As the 2014 Winter Olympics begin Friday, February 7th in Sochi, Russia, I am reminded of the drama previous events have delivered. Whether it’s a human interest story, someone rising to the challenge of stiff competition or the 1980 United States Hockey Team who came out of no where to defeat the U.S.S.R. and earn a gold medal one game later. Thus, as viewers tune in from all over the world to watch next weekend, who will be the next star, who shocks their fellow competitors with one shining moment of gold.

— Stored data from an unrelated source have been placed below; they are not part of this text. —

Within PET-OMat-S (machine-learned potential), orthorhombic SnTiBa2O6 in Pmm2, #25 (+1% axial strain in the [001] direction) is found to have an energy relative to the unstrained cell of 0.581 meV/atom and a uniaxial stress, positive in tension of 1.304 GPa.
Within MACE-MPA-0 (machine-learned potential), trigonal Fe2NaO3 in P-3m1, #164 (ε = +1.5% along [1-100], all other strain components zero) (remark: not the ground state) is found to have an energy relative to the unstrained cell of 1.612 meV/atom and a uniaxial stress, positive in tension of 3.060 GPa.
Within PET-MAD-S 1.6+D3(BJ) (machine-learned potential), orthorhombic K4Ag2AsBi in Amm2, #38 ((001) in-plane biaxial strain of +1.5%) is found to have an energy relative to the unstrained cell of 1.509 meV/atom and a mean in-plane stress, positive in tension of 0.456 GPa.
Within vdW-DF-cx, cubic ScZr3 in Pm-3m, #221 ([110], [001] shear strain component = +3.38%) (remark: doubtful: it includes the strain energy of another functional's geometry) is found to have an energy relative to the unstrained cell of 3.602 meV/atom.
Within Stillinger-Weber (force field), monoclinic ordered Hg0.5Zn0.5S0.625Se0.375 in Cm, #8 (ε = +3% along [100], all other strain components zero) is found to have an energy relative to the unstrained cell of 6.863 meV/atom and a uniaxial stress, positive in tension of 3.112 GPa.
Within PET-OMat-S (machine-learned potential), Heusler InCo2Fe (-2% axial strain in the [111] direction) is found to have an energy relative to the unstrained cell of 4.119 meV/atom and a uniaxial stress, positive in tension of -5.143 GPa.
LuYAl2O6 in R32 (+1% biaxial strain in the (10-10) plane) was studied in PET-MAD-S 1.6 (machine-learned potential) (remark: doubtful: the cells may differ in a second way, such as a distortion that only some of them made, so their differences needn't come from the stated change), where its energy relative to the unstrained cell equals -0.154 meV/atom and its mean in-plane stress, positive in tension equals 2.373 GPa.
zinc blende ZnS in F-43m, #216 (ε = +1.5% along [111], all other strain components zero) was studied in PBE+D3(BJ), where its energy relative to the unstrained cell equals 1.912 meV/atom and its uniaxial stress, positive in tension equals 1.985 GPa.
monoclinic Fe3Mn in P2/m, #10 ([001], [010] shear strain component = +1.12%) was studied in PET-OMat-S (machine-learned potential), where its energy relative to the unstrained cell equals 0.461 meV/atom and its shear stress equals 1.173 GPa.
Within PET-OMat-S (machine-learned potential), Hf3VAlSi3 in Pm (+2.4% uniaxial strain along [010]) is found to have an energy relative to the unstrained cell of 5.167 meV/atom and a uniaxial stress, positive in tension of 4.076 GPa.
monoclinic ordered Hf0.25Ti0.75O2 in C2/m, #12 (-1.6% axial strain in the [001] direction) was studied in PET-OMat-S (machine-learned potential), where its energy relative to the unstrained cell equals 1.271 meV/atom and its uniaxial stress, positive in tension equals -2.296 GPa.
orthorhombic Cu2NiCo2 in Imm2, #44 ((010) in-plane biaxial strain of -0.5%) was studied in MACE-MPA-0 (machine-learned potential), where its energy relative to the unstrained cell equals 0.426 meV/atom and its mean in-plane stress, positive in tension equals -1.226 GPa.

Calculated properties

| Compound | Functional | Work of interfacial separation [J/m^2] | d_min (film–substrate) [Å] | Dipole potential step across the interface [eV] |
|---|---|---|---|---|
| cubic MgO(100)/SnSe(010) [Cmcm] junction, fit 2 | r²SCAN+rVV10 | 0.424 | 3.09 | -0.204 |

Looking back on my not so allustrious athletic career, most of the sports I played in high school were held off sight in a relatively obscure locations like local golf courses and State Parks. The only sport I participated in with bleachers was swimming, my weakest talent by far. Yes, my 200 Individual Medal Relay did earn a bronze medal at the 1986 State Meet held at the University of Delaware’s pool, but my lack of speed cost us the gold. Yet, in one of my last high school races as a senior, God moved me to swim faster than I ever had before. Despite dabbling in butterfly, back and free style, the 100 yard breast was my strongest stroke and race.

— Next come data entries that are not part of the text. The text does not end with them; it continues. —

Calculated properties

[PBEsol] InGa2Sb2As (space group #156), biaxially strained by +1% in the (11-20) plane, cell otherwise fixed: mean nearest-neighbour distance = 2.635 Å, minimum distance from In to its nearest neighbors = 2.648 Å, longest In–neighbour distance in the first coordination sphere = 2.757 Å
[PBEsol] rhombohedral BaTiO3 (space group #160), uniaxially strained by +3% along [0001], zero transverse strain: mean nearest-neighbour distance = 2.056 Å, minimum distance from Ba to its nearest neighbors = 2.790 Å, longest Ba–neighbour distance in the first coordination sphere = 2.988 Å
[PBE] HfN (space group #225), in the NbN lattice: mean nearest-neighbour distance = 2.209 Å, mean distance between the hafnium site and the 6 closest atoms = 2.209 Å
[LDA] CdZnO2 (space group #115), shear strain of +3% between the [110] and [001] directions: mean nearest-neighbour distance = 2.010 Å, minimum distance from Zn to its nearest neighbors = 1.959 Å, longest Zn–neighbour distance in the first coordination sphere = 1.962 Å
First-principles data

Ni7Sn in #187 by PBEsol -> DOS within ~0.4 eV of EF 1.437 states/eV per atom, spin polarisation in the vicinity of the Fermi level -37.31 %, largest local spin magnetic moment μ_spin 0.577 μ_B
PtGe2 in #58, (1 1 0) slab, 8.5 Å thick layer by HSEsol -> DOS within ~0.4 eV of EF 0.267 states/eV per atom
Sc2Hf2Co3 in R-3m by r2SCAN+SOC -> DOS within ~0.4 eV of EF 0.469 states/eV per atom
HfAuAg in I4mm by r2SCAN -> DOS within ~0.4 eV of EF 0.449 states/eV per atom
L12 NbRu3 in #221, Hf substituting for Nb (HfNb), 1 out of 8 by r2SCAN+SOC -> DOS within ~0.4 eV of EF 1.085 states/eV per atom
VNbO4 in C2/m by PBEsol -> DOS within ~0.4 eV of EF 0.480 states/eV per atom, spin polarisation in the vicinity of the Fermi level 90.39 %, largest local spin magnetic moment μ_spin 1.369 μ_B
BaV2P2 in #139 by LDA -> DOS within ~0.4 eV of EF 0.710 states/eV per atom
Y4InSe3 in #139 by HSE06 -> DOS within ~0.4 eV of EF 0.259 states/eV per atom
Sr2CoPdN in P4/mmm, K substituting for Sr, 1 in 12 by r2SCAN+rVV10+SOC -> DOS within ~0.4 eV of EF 0.419 states/eV per atom
CuTiGe in #62, As substituting for Ge (AsGe), x_As = 25% by MS-PBEl -> DOS within ~0.4 eV of EF 0.602 states/eV per atom
Pt2Al in #62 by HSE12 -> DOS within ~0.4 eV of EF 0.258 states/eV per atom
HfZrCN in #119, neutral Hf on the Zr site (HfZr) (next to 4 C and 2 N), 32-atom supercell by PBEsol -> DOS within ~0.4 eV of EF 0.238 states/eV per atom
Cu3SbS4 in #31, Te substituting for Cu (TeCu) (site 1 of 2), 1 out of 12 by PBEsol -> DOS within ~0.4 eV of EF 0.423 states/eV per atom
HfZrIBr3Cl2 in #1 by rev-vdW-DF2 (remark: doubtful) -> DOS within ~0.4 eV of EF 0.566 states/eV per atom, enthalpy of mixing ΔH_mix from the C2 end members HfZrI4Cl2 and HfZrBr4Cl2 0.951 meV atom⁻¹
Zr6B2CS3 in P-1, Se substituting for S (site 1 of 2), 1 in 9 by PBEsol -> DOS within ~0.4 eV of EF 0.337 states/eV per atom
Ti4Ta4C7N in #12, two solute atoms near each other by r2SCAN -> DOS within ~0.4 eV of EF 0.286 states/eV per atom
Nb3Se2, neutral Nb vacancy (VNb) (10-fold site) in a sheet, 45-atom supercell by HSE06 -> DOS within ~0.4 eV of EF 0.319 states/eV per atom
HfZr4In in #10 by HSE06 -> DOS within ~0.4 eV of EF 0.877 states/eV per atom
Pt5ZnAs in #123 by r2SCAN -> DOS within ~0.4 eV of EF 0.434 states/eV per atom
CoNi2Sb in P4/mmm, neutral Co vacancy, 32-atom cell by PBEsol -> DOS within ~0.4 eV of EF 0.888 states/eV per atom
rutile IrO2, C substituting for O (CO), x_C = 3.12% by r2SCAN -> DOS within ~0.4 eV of EF 0.461 states/eV per atom
TaCr2 in Fd-3m by HSE06 -> DOS within ~0.4 eV of EF 0.600 states/eV per atom
Sc3Pd2NiSn3 in #157, In substituting for Sn (InSn), 1 out of 9 by r2SCAN -> DOS within ~0.4 eV of EF 0.338 states/eV per atom
Ag3AsO4 in P-43n, Pt substituting for Ag, 1 in 12 by r2SCAN -> DOS within ~0.4 eV of EF 0.057 states/eV per atom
Task: estimate the r2SCAN result for Ba1 O6 Te1 Ti1 [P312] (remark: signs depend on the cell's orientation).
Answer: e14 0.02 C m⁻² and e22 -0.08 C m⁻²

Q: What does HSE06+SOC give for free carriers (electrons) in Mg2 O3 Sr1 [Immm]?
A: The Seebeck coefficient S at T = 600 K and doping concentration 1e+18 cm⁻³ is -468 μV/K, the Seebeck coefficient S at T = 600 K and doping concentration 1e+19 cm⁻³ is -274 μV/K and the Seebeck coefficient S at T = 600 K and doping concentration 1e+20 cm⁻³ is -108 μV/K.

Q: What does r2SCAN give for BaSi7N10 [Pc]?
A: The maximum longitudinal piezoelectric stress coefficient is 0.27 C m⁻², the largest longitudinal piezoelectric charge coefficient is 1.5 pC/N, the largest piezoelectric shear constant d is 2.3 pC/N, the magnitude of the hydrostatic piezoelectric strain constant is 0.5 pC/N, the largest longitudinal piezoelectric voltage constant is 13.0 mV m/N and the largest squared electromechanical coupling coefficient for thickness vibration is 0.2 %.

Task: estimate the HSE06+SOC result for holes in As3 H5 O10 [P-1] (remark: The holes are so heavy that they may hop rather than move in bands, which the calculation assumes).
Answer: Seebeck coefficient S at room temperature and doping concentration 1e+18 cm⁻³ 754 μV/K, Seebeck coefficient S at room temperature and doping concentration 1e+19 cm⁻³ 556 μV/K, Seebeck coefficient S at room temperature and doping concentration 1e+20 cm⁻³ 358 μV/K and Seebeck coefficient S at room temperature and doping concentration 1e+21 cm⁻³ 162 μV/K

Task: estimate the HSE06+SOC result for free carriers (electrons) in Al1 P1 S4 [I222].
Answer: Seebeck coefficient S at room temperature and doping concentration 1e+18 cm⁻³ -516 μV/K, Seebeck coefficient S at room temperature and doping concentration 1e+19 cm⁻³ -320 μV/K, Seebeck coefficient S at room temperature and doping concentration 1e+20 cm⁻³ -139 μV/K and Seebeck coefficient S at room temperature and doping concentration 1e+21 cm⁻³ -36 μV/K

Task: estimate the r2SCAN result for Ba2PdZrO6 [Fm-3m].
Answer: ΔEf -2.6 eV per atom

Q: What does r2SCAN+SOC give for holes in Mg1 Te2 Zn1 [I-42d]?
A: The Seebeck coefficient S at T = 900 K and doping concentration 1e+18 cm⁻³ is 657 μV/K, the Seebeck coefficient S at T = 900 K and doping concentration 1e+19 cm⁻³ is 459 μV/K, the Seebeck coefficient S at T = 900 K and doping concentration 1e+20 cm⁻³ is 266 μV/K and the Seebeck coefficient S at T = 900 K and doping concentration 1e+21 cm⁻³ is 108 μV/K.

Q: What does r2SCAN give for Hf1 O4 Zr1 [P2_1]?
A: The mean linear CTE at room temperature is 6.8 ×10⁻⁶ K⁻¹, the mean coefficient of linear thermal expansion from 300 to 1000 K is 8.1 ×10⁻⁶ K⁻¹, the fully quasi-harmonic thermal expansion coefficient at room temperature is 7.1 ×10⁻⁶ K⁻¹, the Gruneisen constant at room temperature is 1.53, the thermal pressure coefficient at room temperature is 4.2 MPa/K and the ΔVZP/V_static is 0.64 % of volume.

Leading our arch rival Brandywine by a point heading into the final 2 events, I was facing a cross town swimmer who was 1 second faster on average throughout the season. Typically, the number 1 swimmer swam the inside lanes, a little faster than the 2 outside lanes due to the wake splashing back into swimmers. However, just before stepping on the starting block, their top breast stroker switched lanes to shadow me in lane 1. After 25 yards I was slightly behind, pulling even by the halfway mark. Since the bleachers were right on top of lane 1, I began to hear a roar from lane 2 as I approached the final turn. The noise of the crowd, filled me adrenaline, causing me to go faster and faster as I touched the final wall, finish line. As I looked up, the noise was deafening as members of the final relay applauded my victory by 4 seconds, shattering my PR by 3 seconds. In addition, our other swimmer passed both of Brandywine’s breast strokers in the final 5 yards to earn second and mathematically clinch the win.
As great as this experience felt, there is only one other shining moment that compares. While in college I was asked to help out at a lock-in by my high school swim coach who had become a youth pastor. During the festivities, I was drawn to a kid who was called Satan by his peers. Yeah, he had a mean streak inside of him that was pure evil, but the Holy Spirit moved me to minister to him. Layer by layer, like peeling an onion, God began to show me the defense mechanism that he had created to prevent his heart from being broken again. During an altar call late in the night, I led this young man to invite Jesus into his heart, Romans 10:9-10. Able to fulfill the words of James 5:19-20, I sensed another round of applause, this time from heaven. “I tell you that in the same way there will be more rejoicing in heaven over one sinner who repents than over ninety nine righteous persons who do not repent,” Luke 15:7. May you experience multiple spiritual shining moments in not just during the Olympics, but throughout life.